NT LIVE, Wed, Sept 12 @ 7pm.

Ablaze with energy … a delight”; (The Independent): “Giggles galore”; (The Times)

“The Merry Wives”, while it’s never acclaimed by Professors, is one of its authors most popular and most performed plays. It’s also one of the most often filmed (in varying adaptations) of his plays. It’s Shakespeare having some fun and its knockabout comedy has made it ever-loved. There are many ways to acquire money, and Falstaff hits upon a very neat device – in straitened times, he decides to seduce the wives of two wealthy husbands as his means of succour.

In his two King Henry 4th plays, William Shakespeare created Falstaff, one of the greatest comic creations in all drama – a character who, it has been maintained, is more alive than many real life people could ever be. The fat knight is a “lovable rogue”, an indefatigable source of endless wit, mischief and good humour in adversity. Mistress Quickly’s description of his death (in “Henry the Fifth”) is one of the most beautiful and poignant in all literature. For many of us, Orson Welles’ black and white film based, “Chimes at Midnight”, based on the rascally, fat old knight, is one of the glories of the cinematic art.

########

According to the NT Live listing, whose wives does Falstaff decide to seduce?

◆ **Material provided**
########

Relaxed point defects in LuO2 (C2/m)

Each is one defect in a periodic cell, named by the atoms that it adds and removes. Nearby atoms may have rearranged, and its site needn't be the most stable one. Unless it was free, the lattice is the bulk crystal's, which may come from another functional.

One interstitial H atom (HLu24O48, charge +1), loosely relaxed in r2SCAN:
73
Lattice="7.3704 0 -6.0024 -3.3811 8.9419 -0.0008 6.1539 7.1535 6.0054" pbc="T T T"
O 6.27 3.569 -5.107
Lu 5.042 1.765 -4.626
Lu 5.041 5.34 -4.625
Lu 4.954 8.828 -4.628
O 4.351 3.553 -3.278
O 7.73 5.38 -3.281
O 4.341 7.114 -3.274
O 0.97 8.929 -3.277
O 7.764 8.964 -3.301
O 4.348 10.707 -3.306
O 6.38 9.017 -2.774
O 6.379 1.777 -2.707
O 9.765 3.533 -2.726
O 2.994 3.56 -2.697
O 6.373 5.359 -2.702
O 2.985 7.136 -2.693
Lu 2.302 1.767 -1.409
Lu 5.683 3.578 -1.367
Lu 9.066 5.365 -1.367
Lu 5.681 7.151 -1.363
Lu 2.304 8.925 -1.368
Lu 9.066 8.933 -1.354
Lu 9.063 12.511 -1.359
Lu 2.296 5.348 -1.347
Lu 5.671 10.729 -1.324
O 7.835 3.574 -0.876
O 4.444 5.359 -0.867
O 1.065 7.148 -0.865
O 7.823 7.155 -0.888
O 4.46 8.934 -0.88
O 11.213 8.929 -0.865
O 7.826 10.718 -0.87
O 7.821 14.288 -0.876
O 1.094 3.51 -0.81
O -2.306 8.966 -0.825
O 1.047 10.725 -0.836
O 2.289 5.365 0.899
O 9.058 5.363 0.881
O -1.098 7.133 0.899
O 5.686 7.138 0.882
O 2.345 8.919 0.88
O 9.061 8.929 0.89
O 5.686 10.728 0.9
O 2.343 12.54 0.884
O 9.056 12.509 0.89
O 9.019 16.051 0.89
O -1.023 10.703 1.071
Lu 1.009 3.638 1.403
Lu 4.446 5.363 1.386
Lu 7.828 7.14 1.366
Lu 1.063 7.16 1.373
Lu 4.485 8.923 1.382
Lu 1.253 10.731 1.385
Lu 7.835 10.72 1.374
Lu 4.48 12.528 1.394
Lu 7.8 14.275 1.384
H -0.993 10.543 2.021
O 3.753 7.148 2.72
O 7.14 8.927 2.72
O 3.763 10.719 2.708
O 0.381 12.489 2.705
O 7.132 12.492 2.737
O 3.757 14.311 2.734
O 5.777 5.36 3.31
O 9.145 7.141 3.302
O 2.392 7.154 3.295
O 5.787 8.927 3.315
O 2.424 10.72 3.337
O 5.78 12.5 3.335
Lu 5.062 7.144 4.643
Lu 5.077 10.709 4.652
Lu 5.073 14.293 4.651
O 3.84 12.504 5.138

One interstitial H atom (HLu24O48, charge -1), loosely relaxed in r2SCAN:
73
Lattice="7.3704 0 -6.0024 -3.3811 8.9419 -0.0008 6.1539 7.1535 6.0054" pbc="T T T"
O 6.297 3.584 -5.11
O 2.917 8.91 -5.108
Lu 5.052 5.356 -4.636
Lu 5.039 8.869 -4.64
Lu 5.108 1.774 -4.491
H 5.784 10.72 -3.751
O 4.861 10.719 -3.397
O 4.307 3.655 -3.308
O 7.749 5.377 -3.286
O 4.36 7.126 -3.283
O 0.925 8.837 -3.311
O 7.788 8.91 -3.27
O 2.968 3.593 -2.697
O 9.819 3.648 -2.687
O 6.386 5.345 -2.712
O 2.995 7.147 -2.717
O 6.434 8.834 -2.689
O 6.088 1.774 -2.602
Lu 2.309 1.782 -1.36
Lu 5.685 3.477 -1.415
Lu 2.304 5.38 -1.363
Lu 9.068 5.357 -1.36
Lu 5.695 7.115 -1.354
Lu 2.304 9.012 -1.417
Lu 9.057 12.511 -1.368
Lu 9.089 8.928 -1.329
Lu 5.656 10.705 -1.347
O 1.062 3.581 -0.867
O 4.441 5.348 -0.875
O 1.057 7.15 -0.876
O 7.85 7.139 -0.854
O 4.473 8.905 -0.863
O 11.23 8.926 -0.853
O 7.825 10.712 -0.873
O 4.47 12.508 -0.869
O 7.832 14.305 -0.869
O 0.995 10.717 -0.764
O -0.994 10.721 0.817
O 2.318 5.378 0.883
O -1.064 7.126 0.88
O 5.706 7.128 0.895
O 2.336 8.934 0.887
O 9.078 8.934 0.92
O 5.683 10.711 0.914
O 2.329 12.503 0.887
O 9.056 12.508 0.875
O 5.682 14.281 0.885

########

◆ **Task result**
The wives of two wealthy husbands.